Inspired by the World’s Columbian Exposition in Chicago in 1893, cities across the country — Austin included — aspired to grand buildings, clean parks, sparkling waterways, paved streets and bright streetlights. Mayor A.P. Wooldridge was a leading local proponent of this reform movement.
High-minded reforms inevitably contributed to the 1928 plan — never, by the way, adopted into law — which zoned districts for different uses. Although a relatively open city, Austin was nonetheless part of the Jim Crow South, so any grand plan would have to set aside, for the first time, a separate district — and usually unequal amenities — for African-Americans. East Austin, for instance, was among the last parts of town where streets were left unpaved.
“We were going through efforts to modernize the city,” Byrd says. “How do we do that? The city’s central core was first to get the good things, because of commerce. Then East Austin doesn’t become a priority. Keep it out of sight, out of mind; we can build the other parts of the city.”
But then as now, people didn’t like to leave behind the social comforts of their existing communities. So city leaders used carrots — improved attractions in East Austin, including soaring new churches — and sticks, such as the refusal to hook up the other black communities to public utilities. Restrictive property covenants and redlining did the rest until the late 1960s.
Departure came early
People tend to believe that disruptions to East Austin’s communities of color are a recent phenomenon. They think of gentrification as primarily one group of people doing something to another group.
But the passing of the old Negro District had already begun by the late 1960s.
“The turning point came in 1968,” Byrd says, referring to fair housing enforcement. “People might not have realized that when the upper class left, that began the destabilization. In the 1980s, when the middle class left, was when it really happened.”
Many African-American families also left East Austin in the 1970s when their children were assigned to faraway schools as part of a decades-long desegregation process.
And yet Byrd and others seek ways to keep old community ties alive to prevent the erasure of a cultural heritage that goes back to well before the 1928 plan and that included eastside freedmen’s communities such as Gregorytown, Masonville, Robertson Hill and Pleasant Hill.
“You look at all the things that sustain a community,” she says. “Then they are taken away, and what happens after that? People look at gentrification as a single event. But you have to look at how a community stabilizes itself.”

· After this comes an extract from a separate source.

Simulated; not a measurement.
{"formula": "Mg14FeSn", "space_group": "Amm2", "property": "relaxed structure and formation energy", "method": {"name": "r²SCAN", "program": "dft", "known_error": "On magnetic metals in our tests, it missed measured formation enthalpies by 0.08 eV per atom and volumes by 2% on average. Its competing phases and elements may have used any of our builds. Put on one zero, their energies agreed within 0.13 meV per atom in nine of ten, but about one magnetic run in fifty ended in another state."}, "notes": ["A learned potential took the relaxation's first steps, and DFT finished it. No distortion of lower symmetry was looked for, except any that an order of spins or orbitals brings, so the crystal may be unstable against one.", "The values with spin–orbit coupling rest on a further run, with no atom moved and the spins started along c. All the others leave it out.", "The hull is built from a list of measured and predicted phases of these elements, in the same method. Most of those were relaxed by a learned potential and then loosely by DFT, which in a few left the potential's cell as it was.", "In our tests the cohesive energies of 22 transition metals missed by 0.4 eV per atom on average, and a compound carries its elements' errors in proportion.", "The states at the Fermi level are averaged over about 0.1 eV.", "A label such as Mg1 counts that element's sites, in the structure's order.", "The relaxed crystal is itself among the listed phases, one from the Materials Project.", "r²SCAN puts the magnetic metals Cr, Fe and Co too low in energy beside many of their compounds, so one that has been made can seem unstable, most of all where that element is among its competing phases. In our tests, the formation energies of CoSb, Co₂P, Zr₂Co, HfCo₂, FeGe, FeSi and Cr₃Si lay about 0.1 to 0.2 eV per atom above measured ones, but those of Pt's alloys with Cr or Fe (CrPt₃, FePt, FePt₃ and Fe₃Pt) lay about as far below. r²SCAN puts grey tin, the reference for Sn, about 0.1 eV per atom too far below white tin, the metal (against the real difference in Mehl et al., arXiv:2010.07168). So a metal's formation energy can be about 0.1 eV too high for each Sn atom, as our fit to measured intermetallics also finds, with a wide scatter. That changes its energy above the hull only where elemental Sn is a competing phase.", "r²SCAN can give a metal moments that are too large, or that the real one lacks, and can choose the wrong order."], "caution": "Some of these results are doubtful; see the notes after them.", "structure": {"cell": {"a": 10.142, "b": 6.311, "c": 10.823}, "sites": [["Mg", "2a", 0, 0, 0], ["Mg", "2a", 0, 0, 0.4996], ["Mg", "4c", 0.2475, 0, 0.6701], ["Mg", "4c", 0.2547, 0, 0.1655], ["Mg", "4d", 0, 0.2484, 0.2519], ["Mg", "4e", 0.5, 0.25, 0.746], ["Mg", "8f", 0.2608, 0.2434, 0.9205], ["Fe", "2b", 0.5, 0, 0.9938], ["Sn", "2b", 0.5, 0, 0.5008]], "relaxed_in": "r²SCAN", "before_relaxation": {"source": "a calculated one from the Alexandria database", "space_group": "Amm2", "cell": {"a": 10.181, "b": 6.243, "c": 10.93}, "sites": [["Mg", "2a", 0, 0, 0], ["Mg", "2a", 0, 0, 0.4989], ["Mg", "4c", 0.2456, 0, 0.6677], ["Mg", "4c", 0.2586, 0, 0.1617], ["Mg", "4d", 0, 0.2475, 0.2514], ["Mg", "4e", 0.5, 0.2493, 0.7478], ["Mg", "8f", 0.2622, 0.2423, 0.9179], ["Fe", "2b", 0.5, 0, 0.9994], ["Sn", "2b", 0.5, 0, 0.5046]]}}, "values": {"formation_energy_eV_per_atom": 0.051, "energy_above_hull_meV_per_atom": 100, "cohesive_energy_eV_per_atom": 1.94, "band_gap_eV": 0.0, "states_at_fermi_level_per_eV_per_atom": 0.39, "unenhanced_sommerfeld_coefficient_mJ_per_K2_per_mol_of_atoms": 0.93, "density_g_per_cm3": 2.47, "volume_Å3_per_atom": 21.65, "magnetic_order": "antiferromagnetic", "kind_of_order_is_decided_in_this_method": true, "net_moment_μB_per_formula_unit": 0.0, "formation_energy_with_spin_orbit_eV_per_atom": 0.051, "band_gap_with_spin_orbit_eV": 0.0, "states_at_fermi_level_with_spin_orbit_per_eV_per_atom": 0.39, "dimensions_of_bonding": 3, "is_polar": true, "nearest_neighbours_Å": {"Mg–Fe": 2.98, "Mg–Sn": 3.04, "Mg–Mg": 3.06}, "neighbours": {"Mg1, Mg2 and Mg5": "12 Mg at 3.10 to 3.22 Å [anticuboctahedron]", "Mg3": "11 Mg at 3.10 to 3.16 Å and 1 Sn at 3.15 Å [anticuboctahedron]", "Mg4": "11 Mg at 3.06 to 3.20 Å and 1 Fe at 3.11 Å [anticuboctahedron]", "Mg6": "8 Mg at 3.07 to 3.16 Å, 2 Sn at 3.09 and 3.18 Å and 2 Fe at 3.11 and 3.15 Å [anticuboctahedron]", "Mg7": "1 Fe at 2.98 Å, 1 Sn at 3.04 Å and 10 Mg at 3.06 to 3.24 Å [anticuboctahedron]", "Fe": "10 Mg (4 at 2.98, 4 at 3.11 and 2 at 3.15 Å) and 2 Sn at 3.16 Å [anticuboctahedron]", "Sn": "10 Mg at 3.04 to 3.18 Å and 2 Fe at 3.16 Å [anticuboctahedron]"}, "lowest_mixture_of_other_formulas": [{"formula": "Mg", "share_of_atoms": 0.75}, {"formula": "Mg2Sn", "space_group": "Fm-3m", "share_of_atoms": 0.188, "formation_energy_eV_per_atom": -0.26, "structure_is_from": "the Materials Project"}, {"formula": "Fe", "share_of_atoms": 0.062}], "energy_above_that_mixture_meV_per_atom": 100}, "notes_on_the_results": {"notes": ["The formation energy is relative to hcp Mg, ferromagnetic bcc Fe and grey Sn.", "Another structure of this formula, one from the Materials Project in space group P-6m2, lies 3 meV per atom below the crystal, which counts as a tie, and has nearly the same volume."]}, "run_times": {"relaxation_and_ground_state": ["The learned potential PET-OMat, first guess at the structure, which DFT may not use (16 atoms): 13 s on 4 vCPUs (AMD EPYC).", "r²SCAN single point, 2 runs (16 atoms): 36 s (144 k-points, light settings) and 44 s (32 k-points, spin-polarised) on 4 vCPUs (Intel Xeon).", "r²SCAN single point, 10 runs (spin-polarised): from 22 s (16 atoms, 144 k-points, light settings) to 3.0 min (32 atoms, 324 k-points) on 16 vCPUs (Intel Xeon), summing to 12 min.", "r²SCAN relaxation, 4 runs (spin-polarised): from 26 s (16 atoms, 120 k-points, 5 steps) to 4.0 min (32 atoms, 324 k-points, 4 steps) on 16 vCPUs, summing to 8.4 min.", "r²SCAN single point with band energies (32 atoms, 324 k-points, bands at 84 k-points, spin-polarised): 6.8 min on 16 vCPUs (Intel Xeon).", "r²SCAN single point with density of states (32 atoms, 30 k-points, 240-point k-mesh for the density of states, spin-polarised): 87 s on 16 vCPUs (Intel Xeon).", "r²SCAN+SOC single point with density of states (32 atoms, 30 k-points, 240-point k-mesh for the density of states): 6.0 min on 16 vCPUs (Intel Xeon).", "Together these used 9.4 vCPU-hours."]}}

Time to respect what came before
Byrd’s experience in Philadelphia informed her wish to preserve what is left of East Austin’s traditional black culture. There, people still use and live in buildings that date back to the 1600s.
“It becomes more and more significant as each generation uses it,” she says. “The continuity of human experience that is set in the built environment.”
Locally, she was delighted to hear that an angel buyer had purchased the Willie Wells home in South Austin to save it from the bulldozer. She hopes, too, that developers of the Plaza Saltillo project will acknowledge that the land was once home to Masonville, a thriving freedmen’s community, and not just with a historical marker.
“There are a lot of ways to acknowledge that a space was a space,” Byrd says. “On a smaller scale, we’ve talked to builders and developers, tying something to place that gives it more credibility and more longevity. It’s a great challenge to go beyond the sign, but instead how the history influences what it looks like and who uses it.”
Her last message is a gentle but firm admonition to those pouring into an altered East Austin, migrants motivated by changing markets and attitudes, as well as by a revived downtown.
“You can’t continually replay the role of Christopher Columbus,” Byrd says. “There were people here, there was a society, a culture here that you are adding to, not taking away from.”